Your objective - Please find the number of lines in the material below where the string "meta" occurs, and give only that number.

Recorded information -
--
Computed values

Sn2PbBaO6 (Imm2) was studied in DFT (PBEsol), where its density equals 8.117 g/cm³, its mean distance to the nearest neighbour equals 2.175 Å, its lattice constant a equals 5.811 Å, its lattice constant b equals 8.156 Å, its lattice constant c equals 5.852 Å and its mean distance from the Pb site to its 5 nearest neighbours equals 2.611 Å.
HfSi2O6 (C2/c) was studied in MACE-MPA-0 (machine-learned potential), where its volume equals 13 Å³/atom.
VTaSe2 (R-3m) was studied in DFT (PBE) (remark: doubtful: it includes the strain energy of another functional's geometry), where its formation energy equals 0.0 eV/atom.
SnAgNi2 (Fm-3m) was studied in RPBE, where its density of states within about 0.2 eV of the Fermi level equals 0.621 states/eV per atom and its mean Fermi velocity equals 5.709 10⁵ m/s.
zinc-blende CuBr was studied in PET-OMat-S (machine-learned potential), where its volume equals 23 Å³/atom. Experiment gives it a volume of 23.03 Å³/atom (diffraction).
Within rev-vdW-DF2, ordered Mo0.5W0.5Se2 (P-6m2) is found to have a calculated band gap of 0.8 eV. In experiments on Mo0.5W0.5Se2 (monolayer, P63/mmc), the optical gap is 1.57 eV (monolayer, 300 K, photoluminescence).
A nanosheet of In2STe2 was studied in DFT (PBE), where its mean distance to the nearest neighbour equals 2.822 Å, its height between the outermost atoms equals 6.873 Å, its lattice constant a equals 4.106 Å and its mean distance from the In site to its first shell of neighbours equals 2.869 Å.
Within GFN1-xTB (tight binding), TiSi6C7 (R3m) (+1.5% uniaxial strain along [0001]) is found to have a mean electron effective mass of 1.77 m_e.
LuCsSeTe (Pmm2) was studied in DFT (PBE), where its lattice constant a equals 4.519 Å, its lattice constant b equals 4.808 Å, its lattice constant c equals 8.691 Å, its density equals 4.524 g/cm³ and its mean distance to the nearest neighbour equals 2.965 Å.
Within DFT (PBE), CoAs (Pnma) (+3% biaxial strain in the (001) plane) is found to have a lattice constant a of 5.423 Å, a lattice constant b of 3.599 Å, a lattice constant c of 5.677 Å, a density of 8.024 g/cm³, a mean distance to the nearest neighbour of 2.320 Å and a shortest distance from As to its first shell of neighbours of 2.320 Å. In the lab, CoAs (Pnma) shows a = 5.286, b = 3.488, c = 5.867 Å (diffraction, on the paper's own axes). In the lab, unstrained CoAs (Pnma) shows a density of 8.22 g/cm³ (300 K).
TiHfSr2O6 (I4/m) was studied in DFT (PBEsol), where its density equals 6.551 g/cm³, its mean distance to the nearest neighbour equals 2.098 Å, its lattice constant a equals 5.601 Å, its lattice constant c equals 8.042 Å and its mean distance from the Hf site to its 6 nearest neighbours equals 2.058 Å.
YLaAl2Si2 (Imm2) was studied in r2SCAN meta-GGA, where its calculated band gap equals 0.0 eV.
Ta2NiPb3O9 (Cm) was studied in PBE+U, where its net magnetic moment equals 0.1 μB/atom.
Within SCAN, hcp Rh (P63/mmc) (remark: without LO-TO splitting) is found to have a highest zone-center phonon frequency of 241 cm-1.
ordered Hf0.5Zr0.5O2 (P-4m2) was studied in B3LYP, where its calculated smallest direct gap equals 6.277 eV.
Within SCAN, α-GeTe (remark: without LO-TO splitting) is found to have a highest zone-center phonon frequency of 127 cm-1. When it is measured, the highest zone-centre phonon is 122 cm⁻¹ (rhombohedral, A1 mode, Raman).
Within PET-MAD-S 1.6 (machine-learned potential), PtWS2Te2 (Cm) is found to have a bulk modulus of 51 GPa.
Al3As2P (P3m1) was studied in r2SCAN meta-GGA, where its lowest optical phonon at the zone centre (negative if imaginary) equals 73.35 cm⁻¹.
Within DFT (PBE), Cr2ZrTiN4 (Pmm2) (+0.5% uniaxial strain along [010]) is found to have a net magnetic moment of 0.5 μB/atom.
Mg4CdSSe4 (Imm2) was studied in PET-OMat-S (machine-learned potential), where its formation energy equals -1.1 eV/atom.
GaBN2 (P3m1) was studied in DFT-LDA, where its lowest optical phonon at the zone centre (negative if imaginary) equals 258.3 cm⁻¹.
ordered Hf0.75Zr0.25O2 (P-42m) (-2% uniaxial strain along [001]) was studied in PET-OMat-S+D3(BJ) (machine-learned potential), where its volume equals 11 Å³/atom.
W3HfS8 (P-6m2) was studied in GFN1-xTB (tight binding), where its volume equals 18 Å³/atom.
Within DFT (PBEsol), MgNaBO3 (C2/c) is found to have a bulk modulus of 100 GPa.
--
Answer - 2